Eric Reid thinks he is entitled. He is entitled to a job of his choosing. He is entitled to criticize those who would employ him in that job. He is entitled to criticize the industry that makes his job possible. He is entitled to criticize the customers that pay money to that industry. He is entitled to criticize the advertisers that pay money to reach those customers. He is entitled to say whatever he wants, about whatever he wants, and to demand everyone else shut up about it.
Just who is Eric Reid? No one really. Just one of thousands of workers in an industry that has hundreds of thousands of applicants for the few open positions available. An industry for which the outward facing workers have a average career of two and a half years. Eric Reid has doubled that tenure for himself and is now available for hire. Employers are hiring available candidates. Except no one is calling him.

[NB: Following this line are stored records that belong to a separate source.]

Simulation summary

| compound | symmetry | case | method | result |
|---|---|---|---|---|
| ZrWSi | Pnma | (100) slab, 10.4 Å thick | DFT-PBEsol | near-Fermi-level density of states (DOS, window half-width ≈ 0.2 eV) 0.671 states/eV per atom |
| YPd2Sb | P6_3/mmc | (10-10) slab, 11.7 Å thick | r²SCAN+SOC | theoretical band gap Eg 0.00 eV |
Simulation summary

MnMo<sub>2</sub>B<sub>2</sub> (space group #127)
functional: DFT (r2SCAN)
E<sub>f</sub>: -0.50 eV atom⁻¹

CsSi<sub>8</sub>H (space group #10)
functional: DFT (r2SCAN)
E<sub>f</sub>: -0.04 eV atom⁻¹

GaYAs<sub>2</sub> (space group #26)
functional: DFT (r2SCAN)
E<sub>f</sub>: -0.79 eV atom⁻¹

Zr<sub>2</sub>BAs (space group #194)
functional: DFT (r2SCAN)
E<sub>f</sub>: -0.99 eV atom⁻¹

ordered Mg<sub>0.5</sub>Hg<sub>0.5</sub>S (space group #115)
functional: DFT (r2SCAN)
E<sub>f</sub>: -0.92 eV atom⁻¹

Y<sub>3</sub>NaSe<sub>4</sub> (space group #166)
functional: DFT (r2SCAN)
E<sub>f</sub>: -2.00 eV atom⁻¹

CeCo4B4-type Rh<sub>4</sub>HoB<sub>4</sub>
functional: DFT (r2SCAN)
E<sub>f</sub>: -0.65 eV atom⁻¹

Pb<sub>2</sub>Y<sub>2</sub>Ca<sub>4</sub>CO (space group #123)
functional: revTPSS
E<sub>f</sub>: -1.09 eV atom⁻¹

In<sub>2</sub>HgSe<sub>2</sub>Br<sub>3</sub> (space group #2)
functional: r2SCAN+rVV10
E<sub>f</sub>: -0.69 eV atom⁻¹

SnP<sub>2</sub>O<sub>7</sub> (space group #176)
functional: hybrid DFT (HSE06)
E<sub>f</sub>: -2.15 eV atom⁻¹

Zr<sub>2</sub>HfO (space group #52)
functional: DFT (r2SCAN)
E<sub>f</sub>: -1.49 eV atom⁻¹

CuSr<sub>2</sub>Si (space group #160)
functional: r2SCAN+rVV10
E<sub>f</sub>: -0.34 eV atom⁻¹

PbSb<sub>4</sub>Te<sub>7</sub> (space group #164)
functional: rev-vdW-DF2
E<sub>f</sub>: -0.16 eV atom⁻¹

SnMgN<sub>2</sub> (space group #65)
functional: hybrid DFT (HSE06)
E<sub>f</sub>: -0.31 eV atom⁻¹

V<sub>2</sub>GaMnO<sub>8</sub> (space group #2)
functional: r2SCAN+U
E<sub>f</sub>: -2.21 eV atom⁻¹

SnO<sub>2</sub> (space group #132)
functional: r2SCAN+rVV10
E<sub>f</sub>: -1.20 eV atom⁻¹
expt.: SnO2 (rutile, P42/mnm): formation enthalpy = -138.8 kcal/mol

Eric Reid is the top free agent cornerback available for employment in the National Football League. He is also an anthem-disrespecter who likes to kneel during the anthem to show solidarity for other unemployed top free agents like Colin Kaepernick. Reid and Kaepernick are protesting systemic police brutality and continuing discrimination against African-Americans in specific and minorities in general. That is certainly their right and a cause for which most with empathize, albeit not in the manner for which it is being protested. But which does Reid want to be? Is it professional football cornerback or anthem-disrepecter? Reid says he gets to be both. But no one is calling.
Still, it is early in the 2018 free agency period. NFL teams want to win and they want to make money. Both are tied together. Anthem protests mean less money. But losing means even less money. Reid might be the missing piece for a secondary on a playoff-bubble team that tips the scales from embarrassing off-season to Super Bowl contender. So will the extra win manufactured by a Reid interception during a 16 game season tilt the scales in favor of his hiring? Maybe. Teams can also try to develop one of several hundred drafted and free agent alternatives at cornerback and safety instead. As the New England Patriots have demonstrated over and over, there is always another Malcolm Butler out there to be discovered.

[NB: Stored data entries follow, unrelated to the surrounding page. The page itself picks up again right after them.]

Simulation summary

crystal & space group & observed & theory & result \\
\hline
BaSrHf2O6 & Cmmm, orthorhombic & - & PBE & density 7.755 g/cm³; mean NN distance 2.231 angstrom; unit-cell edge length a 8.299 angstrom; unit-cell edge length b 8.345 angstrom; c 4.192 angstrom; average distance d_avg from Hf to the 6 nearest atoms 2.096 angstrom \\
Bi2Sb2TeSe5 & Pm & - & PBE+D3(BJ) & density 6.986 g/cm³; mean NN distance 2.875 angstrom; unit-cell edge length a 7.146 angstrom; unit-cell edge length b 4.127 angstrom; c 9.834 angstrom; β angle of the conventional unit cell 103.9 deg \\
InAl3AsPSb2 & Pmm2, orthorhombic & - & PBE & density 4.136 g/cm³; mean NN distance 2.533 angstrom; unit-cell edge length a 4.276 angstrom; unit-cell edge length b 8.484 angstrom; c 6.033 angstrom; average distance d_avg from As to the 4 nearest atoms 2.552 angstrom \\
In2Al2S5O & C2, monoclinic & - & PBEsol & density 4.303 g/cm³; mean NN distance 2.249 angstrom; unit-cell edge length a 10.73 angstrom; unit-cell edge length b 6.114 angstrom; c 6.413 angstrom; β angle of the conventional unit cell 122.5 deg \\
Sb2RuFeO6 & R3, rhombohedral & - & PBEsol & density 6.824 g/cm³; mean NN distance 2.025 angstrom; unit-cell edge length a 5.562 angstrom; c 13.53 angstrom; average distance d_avg from Sb to the 6 nearest atoms 2.299 angstrom \\
In5GaP3Sb3 & Pm, monoclinic & - & PBEsol & density 5.292 g/cm³; mean NN distance 2.587 angstrom; unit-cell edge length a 7.536 angstrom; unit-cell edge length b 4.314 angstrom; c 10.64 angstrom; β angle of the conventional unit cell 90.14 deg \\
PdCoIr2Si8 & Cmmm, orthorhombic & - & LDA & density 7.457 g/cm³; mean NN distance 2.343 angstrom; unit-cell edge length a 7.918 angstrom; unit-cell edge length b 11.13 angstrom; c 3.912 angstrom; average distance d_avg from Co to the 8 nearest atoms 2.313 angstrom \\
Pb2MoWO8 & I-4 & PbMo0.5W0.5O4 (alloy, tungstenian wulfenite (chillagite), I41/a): density = 7.5 g/cm³ (single crystal, natural mineral, specific gravity, W:Mo about 1:1) & PBEsol & density 7.710 g/cm³; mean NN distance 1.923 angstrom; unit-cell edge length a 5.447 angstrom; c 11.94 angstrom; average distance d_avg from W to the 4 nearest atoms 1.800 angstrom; average distance d_avg from Mo to the 4 nearest atoms 1.781 angstrom \\
β-MgCl2 & P-3m1 & MgCl2 (hexagonal, R-3m): density = 2320 kg/m³ (298 K) & PBE+D3(BJ) & density 2.389 g/cm³; mean NN distance 2.500 angstrom; average distance d_avg from Cl to the 3 nearest atoms 2.500 angstrom \\
Cd4Se3Te & Amm2, orthorhombic & - & PBE & density 5.387 g/cm³; mean NN distance 2.707 angstrom; unit-cell edge length a 4.464 angstrom; unit-cell edge length b 8.922 angstrom; c 12.60 angstrom; average distance d_avg from Se to the 4 nearest atoms 2.705 angstrom \\
Si2N2O & Cmc2_1, orthorhombic & density = 2.81 g/cm³ (orthorhombic, theoretical density), a = 8.872, b = 5.492, c = 4.849 Å (diffraction, on the paper's own axes) & PBEsol & density 2.772 g/cm³; mean NN distance 1.671 angstrom; unit-cell edge length a 8.931 angstrom; unit-cell edge length b 5.521 angstrom; c 4.868 angstrom; average distance d_avg from Si to the 4 nearest atoms 1.706 angstrom \\
Rh3Pt & Pm-3m, cubic & - & PBEsol & density 15.09 g/cm³; mean NN distance 2.696 angstrom; unit-cell edge length a 3.813 angstrom; average distance d_avg from Pt to the 12 nearest atoms 2.696 angstrom; average distance d_avg from Rh to the 12 nearest atoms 2.696 angstrom \\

In the meantime Reid tweets his displeasure at not getting any phone calls. The owners are at fault for not wanting an anthem-disrespecter, he tweets. No comments about how he is at the top of his craft. No tweets about how his past performance and current conditioning should make it impossible for teams to overloook him. No tweets about how lucky he has been to be one of the few chosen to practice his craft at the highest level and how he would consider it an honor to continue for the team that shares his values and work ethic.
Reid will get a call eventually to join training camp at some team in exchange for an incentive laden and a cosmetically impressive contract with no or minimal guarantees. This will be crow difficult to eat and swallow, especially for Reid, who thinks he is entitled. He isn’t.